→ **WHAT THE TASK ASKS**:
Nothing outside the range below should be printed. Output exactly the lines from the line with "L12 FeNi₃, Pm3̄m, BLYP, doubtful: it" to the line with "When Rb3CaNp2O9 in", both included.

[Dataset entries]
Simulation summary

According to r²SCAN+rVV10, TlInSb<sub>2</sub>O<sub>8</sub> (No. 44) has a calculated E<sub>g</sub> of 0.58 eV. At the DFT-r2SCAN level, CsTl<sub>3</sub>F<sub>4</sub> (No. 35) shows a calculated E<sub>g</sub> of 3.72 eV. According to DFT-r2SCAN, Ti<sub>6</sub>IrGe (No. 210) has a calculated E<sub>g</sub> of 0.00 eV. According to GW (G0W0 from r²SCAN), Ca<sub>3</sub>AsCl<sub>3</sub> (No. 221) has a calculated E<sub>g</sub> of 3.91 eV. According to DFT-HSE06, KLuHgTe<sub>3</sub> (No. 160) has a calculated E<sub>g</sub> of 1.43 eV. At the GW (G0W0 from HSE06) level, Ba<sub>2</sub>MgH<sub>6</sub> (No. 164) shows a calculated E<sub>g</sub> of 5.12 eV. At the DFT-r2SCAN level, FePdCu (Imm2) shows a calculated E<sub>g</sub> of 0.00 eV. According to r²SCAN+U, Sr<sub>3</sub>Bi<sub>2</sub>Fe<sub>2</sub>O<sub>9</sub> (No. 39) has a calculated E<sub>g</sub> of 0.77 eV.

First-principles data

PbTaSe2 (space group P-6m2) by SCAN -> unit-cell parameter a 3.450 Å, unit-cell edge length c 9.396 Å; vs observed: a = 3.447, c = 9.353 Å (295 K, powder X-ray diffraction)
CsDyCdSe3 (space group Cmcm) by r²SCAN+D3 -> unit-cell parameter a 4.240 Å, cell parameter along the b axis 15.873 Å, unit-cell edge length c 11.066 Å; vs observed: a = 4.242, b = 15.827, c = 11.083 Å (153 K, diffraction, on the paper's own axes)
perite (PbBiO2Cl) by PBE -> unit-cell parameter a 5.716 Å, cell parameter along the b axis 12.719 Å, unit-cell edge length c 5.655 Å; vs observed: a = 5.627, b = 12.425, c = 5.575 Å (diffraction, on the paper's own axes)
L12-ordered CoPt3 by B3LYP -> unit-cell parameter a 3.952 Å; vs observed: a = 3.831 Å (Cu3Au (L1_2) type, ordered at 700 C)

DFT results

[r²SCAN+rVV10] bare Ru(0001), p-toluidine adsorbed, 1.01 nm² cell: closest C···Ru contact, C of the molecule to Ru of the surface = 2.15 Å, closest N···Ru contact, N of the molecule to Ru of the surface = 2.22 Å, largest adsorption-induced C–C bond stretch in the molecule = 5 %, net Bader charge of the adsorbed molecule = -0.34 e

formula, space group, case, functional, theoretical VBM–CBM gap [eV]
LaYNi2Ge4, Amm2, "(110) surface, 5.9 Å film", PBEsol, 0.00
HfSeTe, C2/m, "nanosheet, 3 layers thick", r2SCAN+D3(BJ), 0.16
HfZr₂Ag, P4/mmm, "(110) surface, 4.4 Å slab", HSE06, 0.00
Sn3Te2S4, -, sheet, r2SCAN, 1.08
Zr8N2O3, C2/m, "(110) surface, 5.5 Å film", PBEsol, 0.00
BaMgGa₃, I-4m2, "(100) surface, 13.5 Å slab", HISS, 0.00
Nb₂Pt₃, Immm, -, r2SCAN, 0.00
Sc₆Sn₂Si, P-62m, "(10-10) surface, 6.6 Å slab", HSE06, 0.00
K₄InBr₅, I4/m, "(001) surface, 6.5 Å slab", HSE06, 4.58
RuAsSe, P2₁/c, "(010) surface, 9.1 Å slab", PBEsol, 0.00
Pb₂TeO₅, C2/m, -, HSE06, 2.73
ordered CdS₀.₇₅Se₀.₂₅, Pmn2₁, "(010) surface, 14.4 Å slab", HSE06, 2.15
We ran r²SCAN+rVV10 on tetragonal AgAlSe<sub>2</sub>(101)/hexagonal MoTe<sub>2</sub>(0001) and found that its work of separation (WoS) is 0.267 J m⁻², its shortest nearest-neighbor distance across the interface is 3.02 angstrom and its interface dipole Δ is 0.339 eV.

LaAlN2 (I-42d) | DFT (r2SCAN) | calculated lowest direct bandgap: 2.74 eV
triclinic AlHfBO5 (P-1) | DFT (r2SCAN) | calculated lowest direct bandgap: 4.64 eV
rhombohedral CaBiF6 (R-3) | hybrid DFT (HSE06) | calculated lowest direct bandgap: 4.10 eV
trigonal WSeS (P-3m1) | HSE06+D3 | calculated lowest direct bandgap: 2.29 eV | calculated electronic band gap Eg with SOC included: 1.06 eV | D_calc: 9.16 g/cm3 | formation energy with respect to competing phases: 10 meV/atom [observed: WSeS (P3m1): optical gap = 1.89 eV (film, 1 layer, 4 K, reflectance contrast and photoluminescence); WSeS (alloy, P63/mmc): optical gap = 1.77 eV (1 layer, micro-photoluminescence peak)]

[a tunnelling model on HSE06 with spin–orbit coupling] B for Si in plane 3 (site 1, with 4 Si as neighbours) at a contact of amorphous Ti0.33Si0.67 on Si, sample 4: log10 of the specific contact resistance in Ω cm² = -9.37
[a tunnelling model on HSE06 with spin–orbit coupling] In for Si in plane 2 (site 3, with 1 Mo and 4 Si as neighbours) at a contact of amorphous Mo0.33Si0.67 on Si, sample 1: log10 of the specific contact resistance in Ω cm² = -8.87
[a tunnelling model on HSE06 with spin–orbit coupling] P_Si in the film at the a-Ti0.50Si0.50/Si interface (wide sample 4, site 8, coordination: 4 Ti, 5 Si): log10 of the specific contact resistance in Ω cm² = -9.20
[a tunnelling model on HSE06 with spin–orbit coupling] Si-site P at the junction of amorphous Ti0.50(Si,Ge)0.50 with Si0.5Ge0.5 (sample no. 9, layer 3, site no. 1, local environment: 2 Ge, 2 Si): log10 of the specific contact resistance in Ω cm² = -9.37
[a tunnelling model on HSE06 with spin–orbit coupling] In-doped a-Ti0.33Si0.67/Si contact (sample 4, dopant on Si site 3 in plane 2, with 4 Si neighbors): log10 of the specific contact resistance in Ω cm² = -9.16
[a tunnelling model on HSE06 with spin–orbit coupling] Ga-doped a-Zr0.50Si0.50/Si contact (sample 1, dopant on Si site 1 in plane 4, with 4 Si neighbors): log10 of the specific contact resistance in Ω cm² = -9.32
[a tunnelling model on r2SCAN (VASP, relaxed)] Si-site Ga at the junction of amorphous Ti0.50(Si,Ge)0.50 with Si0.5Ge0.5 (sample no. 4, layer 2, site no. 1, local environment: 3 Ge, 1 Si): log10 of the specific contact resistance in Ω cm² = -9.16
[a tunnelling model on r2SCAN (VASP, relaxed, force limit: 0.01)] Al-doped a-Ti0.50Si0.50/Si contact (sample 11, dopant on Si site 1 in plane 4, with 4 Si neighbors): log10 of the specific contact resistance in Ω cm² = -9.27
[a tunnelling model on r2SCAN (VASP, relaxed)] boron dopant occupying germanium site 3 in atomic plane 1, surrounded by 3 Ti, 1 Ge and 2 Si atoms, in sample 3 of the interface between Si0.5Ge0.5 and amorphous Ti0.62(Si,Ge)0.38: log10 of the specific contact resistance in Ω cm² = -9.09
[a tunnelling model on HSE06 with spin–orbit coupling] carbon substituted for germanium on the film side of the interface between amorphous Ti0.50(Si,Ge)0.50 and the Si0.5Ge0.5 substrate (sample 2, site 1, surrounded by 3 Ti and 3 Ge): log10 of the specific contact resistance in Ω cm² = -8.87
[a tunnelling model on r2SCAN (VASP, relaxed)] C_Si in the film at the a-Ti0.50Si0.50/Si interface (wide sample 5, site 11, coordination: 4 Ti, 3 Si): log10 of the specific contact resistance in Ω cm² = -9.08
[a tunnelling model on r2SCAN (VASP, relaxed)] As-doped a-Y0.33Si0.67/Si contact (sample 4, dopant on Si site 3 in plane 3, with 4 Si neighbors): log10 of the specific contact resistance in Ω cm² = -9.41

DFT results

[RPBE on rescaled PBEsol geometries] moly disilicide, (1 1 -1) face, C11b structure, unreconstructed, vicinal to (110), second lowest-energy edge termination in PBEsol at midway chemical potentials, whose least coordinated atom is Si with 5 neighbours, stoichiometric (remark: not checked against measurements): surface formation energy = 2.17 J/m²
[r2SCAN+rVV10] a free-standing (100) film of 8 cation layers cut from tetragonal (P42/nmc) Hf0.5Zr0.5O2, indexed on a 3.6 × 3.6 × 5.2 Å cell, Hf and Zr in alternate planes, with 2 H2O taken up on each face per 37 Å² cell (remark: this method missed its lab check): surface formation energy (mean of both faces, relative to the crystal and free H2O at 0 K) = 0.27 J/m²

| crystal | system | theory | remark | result |
|---|---|---|---|---|
| clean strained Si(001)-(2×1), ε_∥ = +1.5% | reaction As (adatom) + Si (top layer) → As (top layer) + Si (adatom) (an adatom's exchange into the top layer), cell cross-section 2.44 nm² parallel to the surface | r²SCAN+rVV10 | not checked against measurements; a bare dimer is flat rather than buckled in some state; on this stretched face a flat dimer may be lower | reaction energy -0.35 eV |
| N-doped monoclinic HfO₂ (P21/c) with N on 3.12% of anion sites and charge-compensating vacancies on 1.56% of O sites | Hf₃₂O₆₁N₂ supercell, cell shape and volume relaxed to zero stress | r²SCAN+rVV10 | - | lattice parameter β of the monoclinic cell 99.4 deg; cell volume divided by the number of cation sites 34.36 Å3 |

Calculated properties

crystal  case  theory  density (ρ) [g cm⁻³]  effective polar optical phonon frequency [cm^-1]
strontium-doped ZrO2 in the polar Pca2_1 phase, Sr on 3.12% of cation sites with compensating V_O on 1.56% of O sites  zero pressure, one Zr31SrO63 SQS  r2SCAN+rVV10  5.961  300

DFT results

Compound, Symmetry, Method, Remark, Formation enthalpy [eV/atom], measured
L12 FeNi₃, Pm3̄m, BLYP, doubtful: it includes the strain energy of another functional's geometry, -0.07, -
NiGe, F4̄3m, MACE-MPA-0 (machine-learned potential), -, 0.29, -
Ge₁₁Sn, P3m1, PBE, -, 0.04, -
theta-TaN, P6̄m2, PBEsol, -, -1.38, TaN (phase not stated): formation enthalpy = -58.2 kcal/mol (298 K)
Calculated properties

We ran PBEsol on a Ca-on-In substitution in chalcopyrite CuInSe₂ (1 of 8 replaced) and found that its energy of substitution is -1.66 eV.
Calculated properties

We ran r2SCAN on K3HoSi2O7 in P63/mcm (remark: 4f levels left out) and found that its calculated band gap E_g is 4.31 eV.

We ran r2SCAN on ZnRhTeO6 in P-31c, trigonal and found that its calculated full band gap of the gapped spin channel is 2.34 eV.

We ran r2SCAN+U on Ba4Pu3O10 in C2/m, monoclinic and found that its unsigned on-site spin magnetic moment (Pu, w/ SOC) is 3.37 μ_B.

When Rb3CaNp2O9 in P3m1 is calculated with r2SCAN+U, the total m_s (with SOC) is 0.94 μB per formula unit.

We ran HSE06 on C6H8KNO4 in C2/c and found that its calculated minimum vertical gap between the valence and conduction bands is 4.14 eV and its calculated electronic band gap E_g with SOC included is 4.12 eV.

When MgHf in P4/nmm is calculated with r2SCAN, the calculated electronic band gap E_g with SOC included is 0.00 eV.

We ran r2SCAN on Pd9AuZn2 in P4/mmm, tetragonal and found that its interband ε_2 at 0.5 eV is 144, its interband ε_2 at 0.75 eV is 54, its interband ε_2 at 1 eV is 32, its interband ε_2 at 1.25 eV is 26, its interband ε_2 at 1.5 eV is 22 and its interband ε_2 at 2 eV is 16.

We ran r2SCAN on ZrNi4P2 in P4_2/mnm, tetragonal and found that its 450 nm reflectance is 43 %, its 550 nm reflectance is 43 %, its 633 nm reflectance is 46 % and its 650 nm reflectance is 49 %.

→ **SOLUTION FOR THIS EXERCISE**:
L12 FeNi₃, Pm3̄m, BLYP, doubtful: it includes the strain energy of another functional's geometry, -0.07, -
NiGe, F4̄3m, MACE-MPA-0 (machine-learned potential), -, 0.29, -
Ge₁₁Sn, P3m1, PBE, -, 0.04, -
theta-TaN, P6̄m2, PBEsol, -, -1.38, TaN (phase not stated): formation enthalpy = -58.2 kcal/mol (298 K)
Calculated properties

We ran PBEsol on a Ca-on-In substitution in chalcopyrite CuInSe₂ (1 of 8 replaced) and found that its energy of substitution is -1.66 eV.
Calculated properties

We ran r2SCAN on K3HoSi2O7 in P63/mcm (remark: 4f levels left out) and found that its calculated band gap E_g is 4.31 eV.

We ran r2SCAN on ZnRhTeO6 in P-31c, trigonal and found that its calculated full band gap of the gapped spin channel is 2.34 eV.

We ran r2SCAN+U on Ba4Pu3O10 in C2/m, monoclinic and found that its unsigned on-site spin magnetic moment (Pu, w/ SOC) is 3.37 μ_B.

When Rb3CaNp2O9 in P3m1 is calculated with r2SCAN+U, the total m_s (with SOC) is 0.94 μB per formula unit.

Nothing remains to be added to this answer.